I kind of like the term "monadic action" myself. Here's another perspective that may help you out:
I really like the idea of the "programmable semicolon". That is, in your typical programming languages, you're really working in an implicit State monad. All the in-scope state is carried over from line to line, and each line is separated by a semicolon.
In Haskell, we first get rid of this. We don't like the idea of being able to modify state without being explicit about the types. But of course we still allow you to carry state around. You use >>= to bind "lines" together to use the same state. That's when you get to really take things a step further, though: because state isn't the only "side effect" which you can capture and hide away in a >>=. You can do it with IO, non-determinism, potential failure, etc., etc. And that's where monads come in. It's an interface for gluing together actions with "side effects" in a way in which the actual effects are explicit, but hidden away in the class instance.
Hope this helps!
On Wed, Apr 22, 2009 at 5:06 PM, Daniel Carrera
<daniel.carrera@theingots.org> wrote:
Brent Yorgey wrote:
"Computation" does not really have any technical meaning, it's just
supposed to be an intuition. But the term "computation" is often used
to refer to things of type (m a) where m is a Monad. You can clearly
see from the types that something of type (m a) is different than
something of type (a -> b). The former takes no inputs and somehow
produces value(s) of type a; the latter takes something of type a as
input and produces something of type b as output.
However, you could also legitimately thing of things of type (a -> b)

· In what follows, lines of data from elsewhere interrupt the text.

Relaxed point defects in Zn3MoN4 (Pmn21)

Each is one defect in a periodic cell, named by the atoms that it adds and removes. Nearby atoms may have rearranged, and its site needn't be the most stable one. Unless it was free, the lattice is the bulk crystal's, which may come from another functional.

Ni in place of one Zn atom (Mo20N80NiZn59, charge -2), loosely relaxed in r2SCAN:
160
Lattice="-12.9987 0 0 -6.4994 -5.6224 10.5921 -6.4994 11.2448 5.2961" pbc="T T T"
Zn -9.76 -0.939 2.65
Mo -6.501 -0.95 2.649
Zn -3.247 -0.939 2.649
Zn -14.581 1.839 2.615
Zn -11.419 1.84 2.613
Zn -8.124 1.869 2.623
Zn -4.876 1.869 2.621
Mo -12.998 4.663 2.647
Zn -9.753 4.676 2.64
Mo -6.498 4.672 2.649
Zn -3.245 4.676 2.638
Mo -13.001 -0.96 2.667
N -13 0.824 3.307
N -6.5 0.813 3.263
N -14.537 3.779 3.254
N -11.46 3.78 3.257
N -8.038 3.79 3.263
N -4.959 3.789 3.264
N -12.998 6.424 3.266
N -6.498 6.43 3.261
N -16.244 6.576 3.443
N -9.749 6.576 3.443
N -9.752 0.971 3.46
N -3.25 0.972 3.461
Zn -14.634 -1.865 5.283
Zn -11.368 -1.864 5.287
Zn -8.137 -1.864 5.292
Zn -4.863 -1.865 5.296
Zn -13 0.942 5.296
Zn -6.499 0.942 5.291
Mo -16.252 0.959 5.305
Mo -9.745 0.959 5.305
Zn -14.633 3.753 5.282
Zn -11.361 3.752 5.286
Zn -8.132 3.759 5.287
Zn -4.862 3.758 5.29
Mo -16.253 6.579 5.295
Zn -13.004 6.562 5.297
Mo -9.746 6.579 5.294
Zn -6.502 6.579 5.29
Zn -17.881 9.437 5.289
Zn -14.647 9.39 5.295
Zn -11.352 9.389 5.295
Zn -8.119 9.437 5.287
N -16.248 -0.8 5.924
N -9.748 -0.8 5.923
N -14.715 1.842 5.924
N -11.282 1.841 5.923
N -8.203 1.845 5.913
N -4.794 1.844 5.914
N -16.247 4.819 5.914
N -9.746 4.819 5.915
N -17.786 7.47 5.898
N -14.714 7.459 5.909
N -11.288 7.457 5.907
N -8.215 7.471 5.898
N -16.244 10.428 5.936
N -9.754 10.428 5.936
N -13.001 -0.961 6.109
N -6.501 -0.958 6.091
N -12.998 4.658 6.094

Relaxed structures: Pm-3m SrTl(110) on Pnma NaMgF3(010)

4 cells of SrTl(110) on 3 of NaMgF3(010), with [1-10] along [100]; the film is strained by −2.0% and −4.6% in the plane and +1.5% along its normal. The learned potential PET-MAD placed the film on the substrate, for up to three pairs of terminations. DFT then relaxed up to 6 Å on each side of the interface, with the rest of the substrate held and the rest of the film rigid, and the same atoms of each slab alone.

The interface (90 F, 30 Mg, 30 Na, 20 Sr and 20 Tl atoms), relaxed in r2SCAN+rVV10:
190
Lattice="0 5.4421 0 -15.8064 0 0 0 0 46.08" pbc="T T F"
F -12.762 2.548 7.003
F -7.494 2.548 7.003
F -2.225 2.548 7.003
F -10.949 5.267 7.005
F -5.681 5.267 7.005
F -0.412 5.267 7.005
Na -13.104 0.33 7.179
Na -7.835 0.33 7.179
Na -2.566 0.33 7.179
Na -10.606 3.05 7.175
Na -5.337 3.05 7.175
Na -0.069 3.05 7.175
F -14.783 1.641 8.548
F -9.515 1.641 8.548
F -4.246 1.641 8.548
F -14.198 4.364 8.549
F -8.93 4.364 8.549
F -3.661 4.364 8.549
Mg -15.797 0.006 8.903
Mg -10.528 0.006 8.903
Mg -5.259 0.006 8.903
Mg -13.184 2.728 8.902
Mg -7.915 2.728 8.902
Mg -2.647 2.728 8.902
F -12.14 1.087 9.281
F -6.871 1.087 9.281
F -1.603 1.087 9.281
F -11.57 3.808 9.283
F -6.302 3.808 9.283
F -1.033 3.808 9.283
F -15.308 0.169 10.813
F -10.039 0.169 10.813
F -4.771 0.169 10.813
Na -10.619 2.422 10.831
Na -5.35 2.422 10.831
Na -0.081 2.422 10.831
F -13.672 2.887 10.813
F -8.403 2.887 10.813
F -3.135 2.887 10.813
Na -13.095 5.144 10.829
Na -7.826 5.144 10.829
Na -2.557 5.144 10.829
F -12.124 1.101 12.336
F -6.855 1.101 12.336
F -1.586 1.101 12.336
F -11.586 3.822 12.336
F -6.317 3.822 12.336
F -1.048 3.822 12.336
Mg -10.538 0 12.717
Mg -5.269 0 12.717
Mg 0 0 12.717
Mg -13.172 2.721 12.717
Mg -7.903 2.721 12.717
Mg -2.634 2.721 12.717
F -14.758 1.62 13.097
F -9.489 1.62 13.097
F -4.22 1.62 13.097
F -14.22 4.341 13.097
F -8.952 4.341 13.097
F -3.683 4.341 13.097
Na -13.246 0.296 14.605
Na -7.977 0.296 14.605
Na -2.709 0.296 14.605
F -12.663 2.548 14.605
F -7.394 2.548 14.605
F -2.125 2.548 14.605
Na -15.732 3.017 14.605
Na -10.463 3.017 14.605
Na -5.195 3.017 14.605
F -11.047 5.269 14.605
F -5.778 5.269 14.605
F -0.509 5.269 14.605
F -14.758 1.62 16.112
F -9.489 1.62 16.112
F -4.22 1.62 16.112
F -14.22 4.341 16.112
F -8.952 4.341 16.112
F -3.683 4.341 16.112
Mg -10.538 0 16.493
Mg -5.269 0 16.493
Mg 0 0 16.493
Mg -13.172 2.721 16.493
Mg -7.903 2.721 16.493
Mg -2.634 2.721 16.493
F -12.124 1.101 16.874
F -6.855 1.101 16.874
F -1.586 1.101 16.874
F -11.586 3.822 16.874
F -6.317 3.822 16.874
F -1.048 3.822 16.874
F -15.297 0.173 18.381
F -10.028 0.173 18.381
F -4.76 0.173 18.381
Na -10.612 2.425 18.381
Na -5.343 2.425 18.381
Na -0.074 2.425 18.381
F -13.681 2.894 18.381
F -8.412 2.894 18.381
F -3.143 2.894 18.381
Na -13.098 5.146 18.381
Na -7.829 5.146 18.381
Na -2.56 5.146 18.381
F -12.12 1.102 19.937
F -11.579 3.813 19.882
F -6.311 3.827 19.887
F -1.051 3.821 19.863
F -6.85 1.089 19.972
F -1.602 1.128 19.972
Mg -13.189 2.729 20.288
Mg -7.899 2.725 20.281
Mg -2.644 2.76 20.302
Mg -15.805 5.439 20.264
Mg -10.535 5.432 20.279
Mg -5.254 5.436 20.289
F -14.79 1.643 20.631
F -9.475 1.612 20.639
F -14.203 4.374 20.644
F -3.66 4.394 20.634
F -4.228 1.637 20.677
F -8.942 4.342 20.662
Na -10.518 2.961 22.116
F -0.547 5.18 22.113
Na -7.965 0.211 22.224
F -12.689 2.649 22.178
F -7.39 2.706 22.19
Na -5.149 2.949 22.225
Na -15.797 2.968 22.175
F -10.987 5.176 22.186
F -5.647 5.172 22.243
Na -13.211 0.241 22.258
Na -2.736 0.32 22.263
F -2.307 2.836 22.281
F -14.719 1.552 23.519
F -9.481 1.561 23.498
F -4.204 1.565 23.742
F -14.351 4.26 23.755
Mg -0.028 0.059 23.94
Mg -10.603 0.078 24.081
F -1.569 1.125 24.124
Mg -7.953 2.635 24.051
Mg -13.223 2.688 24.101
F -9.051 4.277 24.109
Mg -5.385 0.067 24.158
F -7.035 0.984 24.226
F -12.184 1.089 24.27
Mg -2.602 2.704 24.279
F -3.864 4.27 24.474
F -11.74 3.93 24.629
F -6.516 3.876 24.7
F -1.066 3.972 24.696
Sr -8.003 4.574 26.636
Sr -12.106 4.423 26.992
Sr -0.308 4.244 27.063
Sr -4.133 4.306 27.079
Tl -14.15 1.638 27.31
Tl -9.964 1.697 27.261
Tl -6.095 1.628 27.486
Tl -2.226 1.613 27.479
Tl -9.949 4.403 29.644
Tl -6.214 4.39 29.776
Tl -2.19 4.346 29.929
Tl -14.065 4.358 29.852
Sr -12.025 1.661 30.113
Sr -0.202 1.632 30.214
Sr -8.114 1.671 30.207
Sr -4.177 1.644 30.272
Tl -14.04 1.652 33.033
Tl -10.088 1.652 33.033
Tl -6.136 1.652 33.033
Tl -2.185 1.652 33.033
Sr -12.064 4.373 33.033
Sr -8.112 4.373 33.033
Sr -4.161 4.373 33.033
Sr -0.209 4.373 33.033
Sr -12.064 1.647 35.838
Sr -8.112 1.647 35.838
Sr -4.161 1.647 35.838
Sr -0.209 1.647 35.838
Tl -14.033 4.369 36.216
Tl -10.082 4.369 36.216
Tl -6.13 4.369 36.216
Tl -2.179 4.369 36.216
Tl -14.04 1.679 38.626
Tl -10.088 1.679 38.626
Tl -6.136 1.679 38.626
Tl -2.185 1.679 38.626
Sr -12.063 4.395 39.08
Sr -8.111 4.395 39.08
Sr -4.16 4.395 39.08
Sr -0.208 4.395 39.08

The strained slab of Pm-3m SrTl(110) alone (20 Sr and 20 Tl atoms), relaxed in r2SCAN+rVV10:
40
Lattice="0 5.4421 0 -15.8064 0 0 0 0 25.6" pbc="T T F"
Sr -12.066 4.514 6.771
Sr -8.112 4.516 6.772
Sr -4.159 4.517 6.77
Sr -0.209 4.513 6.763
Tl -14.039 1.795 7.201
Tl -10.09 1.797 7.201
Tl -6.132 1.799 7.199
Tl -2.183 1.799 7.203
Tl -14.035 4.479 9.633
Tl -10.087 4.475 9.635
Tl -6.131 4.476 9.638
Tl -2.179 4.476 9.641
Sr -12.061 1.757 9.99
Sr -8.111 1.754 9.986
Sr -4.158 1.756 9.989
Sr -0.205 1.758 9.989
Tl -14.038 1.768 12.79
Tl -10.087 1.768 12.79
Tl -6.135 1.768 12.79
Tl -2.184 1.768 12.79
Sr -12.062 4.489 12.79
Sr -8.111 4.489 12.79
Sr -4.159 4.489 12.79
Sr -0.208 4.489 12.79
Sr -12.063 1.763 15.594
Sr -8.111 1.763 15.594
Sr -4.16 1.763 15.594
Sr -0.208 1.763 15.594
Tl -14.032 4.486 15.972
Tl -10.081 4.486 15.972
Tl -6.129 4.486 15.972
Tl -2.177 4.486 15.972
Tl -14.039 1.795 18.382
Tl -10.087 1.795 18.382
Tl -6.135 1.795 18.382
Tl -2.184 1.795 18.382
Sr -12.062 4.511 18.837
Sr -8.11 4.511 18.837
Sr -4.159 4.511 18.837
Sr -0.207 4.511 18.837

The interface (90 F, 30 Mg, 30 Na, 20 Sr and 20 Tl atoms), relaxed in r2SCAN+rVV10:
190
Lattice="0 5.4421 0 -15.8064 0 0 0 0 46.08" pbc="T T F"
F -12.057 1.197 6.984
F -6.788 1.197 6.984
F -1.519 1.197 6.984
F -11.655 3.922 6.973
F -6.387 3.922 6.973
F -1.118 3.922 6.973
Mg -10.616 0.027 7.44
Mg -5.347 0.027 7.44
Mg -0.078 0.027 7.44
Mg -13.093 2.751 7.441
Mg -7.824 2.751 7.441
Mg -2.555 2.751 7.441
F -14.654 1.542 7.673
F -9.385 1.542 7.673
F -4.116 1.542 7.673
F -14.326 4.262 7.671
F -9.057 4.262 7.671
F -3.788 4.262 7.671
Na -13.281 0.273 9.234
Na -8.012 0.273 9.234
Na -2.743 0.273 9.234
Na -15.694 2.989 9.233
Na -10.425 2.989 9.233
Na -5.156 2.989 9.233
F -12.655 2.574 9.317
F -7.386 2.574 9.317
F -2.118 2.574 9.317
F -11.055 5.287 9.316
F -5.786 5.287 9.316
F -0.518 5.287 9.316
F -14.75 1.612 10.798
F -9.482 1.612 10.798
F -4.213 1.612 10.798
F -14.228 4.332 10.797
F -8.96 4.332 10.797
F -3.691 4.332 10.797
Mg -13.17 2.719 11.213
Mg -7.901 2.719 11.213
Mg -2.633 2.719 11.213
Mg -10.538 5.439 11.213
Mg -5.269 5.439 11.213
Mg -0.001 5.439 11.213
F -12.117 1.108 11.598
F -6.848 1.108 11.598
F -1.58 1.108 11.598
F -11.592 3.83 11.604
F -6.324 3.83 11.604
F -1.055 3.83 11.604
F -15.297 0.173 13.108
F -10.028 0.173 13.108
F -4.76 0.173 13.108
Na -10.612 2.425 13.108
Na -5.343 2.425 13.108
Na -0.074 2.425 13.108
F -13.681 2.894 13.108
F -8.412 2.894 13.108
F -3.143 2.894 13.108
Na -13.098 5.146 13.108
Na -7.829 5.146 13.108
Na -2.56 5.146 13.108
F -12.124 1.101 14.615
F -6.855 1.101 14.615
F -1.586 1.101 14.615
F -11.586 3.822 14.615
F -6.317 3.822 14.615
F -1.048 3.822 14.615
Mg -10.538 0 14.996
Mg -5.269 0 14.996
Mg 0 0 14.996
Mg -13.172 2.721 14.996
Mg -7.903 2.721 14.996
Mg -2.634 2.721 14.996
F -14.758 1.62 15.377
F -9.489 1.62 15.377
F -4.22 1.62 15.377
F -14.22 4.341 15.377
F -8.952 4.341 15.377
F -3.683 4.341 15.377
Na -13.246 0.296 16.884
Na -7.977 0.296 16.884
Na -2.709 0.296 16.884
F -12.663 2.548 16.884
F -7.394 2.548 16.884
F -2.125 2.548 16.884
Na -15.732 3.017 16.884
Na -10.463 3.017 16.884
Na -5.195 3.017 16.884
F -11.047 5.269 16.884
F -5.778 5.269 16.884
F -0.509 5.269 16.884
F -14.758 1.62 18.391
F -9.489 1.62 18.391
F -4.22 1.62 18.391
F -14.22 4.341 18.391
F -8.952 4.341 18.391
F -3.683 4.341 18.391
Mg -10.538 0 18.772
Mg -5.269 0 18.772
Mg 0 0 18.772
Mg -13.172 2.721 18.772
Mg -7.903 2.721 18.772
Mg -2.634 2.721 18.772
F -12.124 1.101 19.153
F -6.855 1.101 19.153
F -1.586 1.101 19.153
F -11.586 3.822 19.153
F -6.317 3.822 19.153
F -1.048 3.822 19.153
F -3.141 2.901 20.648
Na -13.113 5.112 20.603
Na -2.606 5.128 20.606
F -10.046 0.131 20.69
F -4.839 0.104 20.693
F -15.302 0.166 20.653
Na -10.601 2.444 20.717
Na -0.068 2.446 20.678
F -13.674 2.888 20.658
F -8.314 2.9 20.733
Na -7.848 5.158 20.667
Na -5.379 2.471 20.753
F -12.224 1.048 22.097
F -1.641 1.055 22.086
F -6.893 1.052 22.249
F -1.078 3.832 22.243
F -11.636 3.828 22.262
Mg -0.038 0.031 22.528
Mg -10.613 0.044 22.619
Mg -5.211 0.066 22.623
Mg -13.194 2.675 22.579
Mg -2.636 2.685 22.558
F -6.404 3.871 22.627
Mg -7.998 2.63 22.71
F -9.685 1.718 22.844
F -4.316 1.762 22.783
F -14.825 1.647 22.895
F -14.315 4.269 22.869
F -3.676 4.34 22.887
F -9.035 4.326 23.051
Na -13.382 0.193 24.175
Na -2.576 0.123 24.294
Na -7.539 5.309 24.307
F -2.136 2.32 24.397
Na -10.618 3.231 24.413
Na -0.029 3.188 24.39
F -11.207 0.01 24.502
F -0.365 0.015 24.489
F -12.691 2.327 24.465
Na -5.237 3.1 24.485
F -5.286 0.199 24.615
F -7.676 2.109 24.612
Sr -12.08 1.191 26.721
Sr -0.433 0.936 26.88
Sr -8.245 1.378 27.033
Sr -4.457 0.991 27.062
Tl -14.118 3.841 27.377
Tl -2.474 3.791 27.444
Tl -10.223 3.928 27.556
Tl -6.324 3.879 27.622
Tl -14.149 1.105 29.648
Tl -10.3 1.136 29.812
Tl -2.367 1.088 29.808
Tl -6.313 1.117 29.938
Sr -0.365 3.818 30.213
Sr -12.253 3.839 30.264
Sr -4.319 3.824 30.335
Sr -8.3 3.851 30.345
Sr -12.238 1.119 33.111
Sr -8.287 1.119 33.111
Sr -4.335 1.119 33.111
Sr -0.384 1.119 33.111
Tl -14.214 3.84 33.111
Tl -10.263 3.84 33.111
Tl -6.311 3.84 33.111
Tl -2.359 3.84 33.111
Sr -12.239 3.835 35.915
Sr -8.287 3.835 35.915
Sr -4.335 3.835 35.915
Sr -0.384 3.835 35.915
Tl -14.208 1.116 36.294
Tl -10.256 1.116 36.294
Tl -6.305 1.116 36.294
Tl -2.353 1.116 36.294
Tl -14.214 3.868 38.703
Tl -10.263 3.868 38.703
Tl -6.311 3.868 38.703
Tl -2.36 3.868 38.703
Sr -12.238 1.141 39.158
Sr -8.286 1.141 39.158
Sr -4.335 1.141 39.158
Sr -0.383 1.141 39.158

Relaxed surfaces of CoIr3 (Pm-3m)

Miller indices refer to the conventional cell with roughly a = 3.8 Å. A slab's termination, or an adsorbate's site, needn't be the most stable one. Unless it was free, the lattice is the bulk crystal's, which may come from another functional.

A (310) slab (10 Co and 30 Ir atoms, net moment 0.7 μB), relaxed in r2SCAN with the first 16 atoms held:
40
Lattice="3.7719 0 0 0 11.9823 0 0 0 25.7032" pbc="T T F"
Ir 1.886 1.797 10.755
Ir 1.886 7.789 10.755
Ir 0 3.595 11.354
Co 0 9.586 11.354
Ir 1.886 5.392 11.953
Ir 1.886 11.383 11.953
Co 0 1.198 12.552
Ir 0 7.189 12.552
Ir 1.886 2.996 13.151
Ir 1.886 8.987 13.151
Co 0 4.793 13.75
Ir 0 10.784 13.75
Ir 1.886 0.599 14.349
Ir 1.886 6.59 14.349
Ir 0 2.396 14.949
Co 0 8.388 14.949
Ir 1.886 2.992 7.322
Ir 1.886 9.003 7.298
Ir 0 4.754 7.858
Co 0 10.743 7.9
Ir 1.886 0.666 8.335
Ir 1.886 6.555 8.349
Ir 0 8.38 8.939
Co 0 2.429 8.997
Ir 1.886 4.197 9.589
Ir 1.886 10.222 9.554
Ir 0 0.029 10.109
Co 0 6.029 10.146
Ir 1.886 4.16 15.568
Ir 1.886 10.153 15.559
Ir 0 5.945 16.113
Co 0 11.975 16.115
Ir 1.886 1.813 16.777
Ir 1.886 7.813 16.817
Co 0 3.588 17.264
Ir 0 9.627 17.326
Ir 1.886 11.424 17.835
Ir 1.886 5.432 17.869
Ir 0 1.141 18.415
Co 0 7.198 18.351

A (210) slab (14 Co and 42 Ir atoms), relaxed in r2SCAN with the first 24 atoms held:
56
Lattice="7.5783 0 0 0 8.4651 0 0 0 26.9828" pbc="T T F"
Co 0 3.361 11.381
Co 3.789 3.361 11.381
Ir 1.895 7.594 11.381
Ir 5.684 7.594 11.381
Ir 1.895 1.665 12.225
Ir 5.684 1.665 12.225
Ir 0 5.898 12.225
Ir 3.789 5.898 12.225
Ir 1.895 4.202 13.069
Ir 5.684 4.202 13.069
Co 0 8.434 13.069
Co 3.789 8.434 13.069
Ir 0 2.506 13.913
Ir 3.789 2.506 13.913
Ir 1.895 6.738 13.913
Ir 5.684 6.738 13.913
Ir 1.895 0.809 14.758
Ir 5.684 0.809 14.758
Co 0 5.042 14.758
Co 3.789 5.042 14.758
Ir 1.895 3.346 15.602
Ir 5.684 3.346 15.602
Ir 0 7.578 15.602
Ir 3.789 7.578 15.602
Ir 1.895 3.43 7.323
Co 0.056 1.727 8.186
Co 3.734 1.728 8.186
Ir 1.894 5.93 8.175
Ir 1.894 8.359 8.807
Ir 5.684 0.065 8.916
Ir 0.009 4.228 8.914
Ir 3.78 4.228 8.914
Ir 5.684 2.568 9.596
Ir 1.894 2.51 9.709
Co 3.834 6.757 9.739
Co 7.534 6.757 9.739
Ir 5.684 5.082 10.432
Ir 0.022 0.805 10.513
Ir 3.767 0.805 10.513
Ir 1.895 5.062 10.57
Co 0.005 1.675 16.415
Co 3.784 1.675 16.415
Ir 1.895 5.878 16.383
Ir 5.684 5.871 16.486
Ir 1.895 8.422 17.226
Ir 3.817 4.181 17.328
Ir 7.551 4.182 17.328
Ir 5.684 8.384 17.368
Co 0.008 6.695 18.028
Co 3.781 6.695 18.028
Ir 5.684 2.403 18.058
Ir 1.895 2.504 18.158
Ir 1.895 5.104 18.823
Ir 0.064 0.761 18.852
Ir 3.725 0.761 18.852
Ir 1.895 7.555 19.624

as "computations"; more interestingly, you can think of things of type
(a -> m b) as "parameterized computations" which can be composed in
nice ways.
Don't rely too heavily on the "computation" idea; monads certainly
don't "revolve around computations", it's only one particular way of
giving intuition for monads which does.
It looks to me that one could replace the word "computation" everywhere in the article with "monadic type" (where again, "monadic type" is just an intuition for "m a" where m is a Monad) and the article would be equally correct. Am I right?
The Wikipedia article seems to use "monadic type" for the same things that ertes calls "computation".
I can't decide which term gives better intuition. The term "computation" makes binding more intuitive: The computation (m a) returns a value of type "a" can then be fed into a function of type (a -> m b). On the other hand, "monadic type" is more intuitive when you write "Maybe Int" or "IO String".
Anyways, thanks for the help. I'm (slowly) making progress.
Cheers,
Daniel.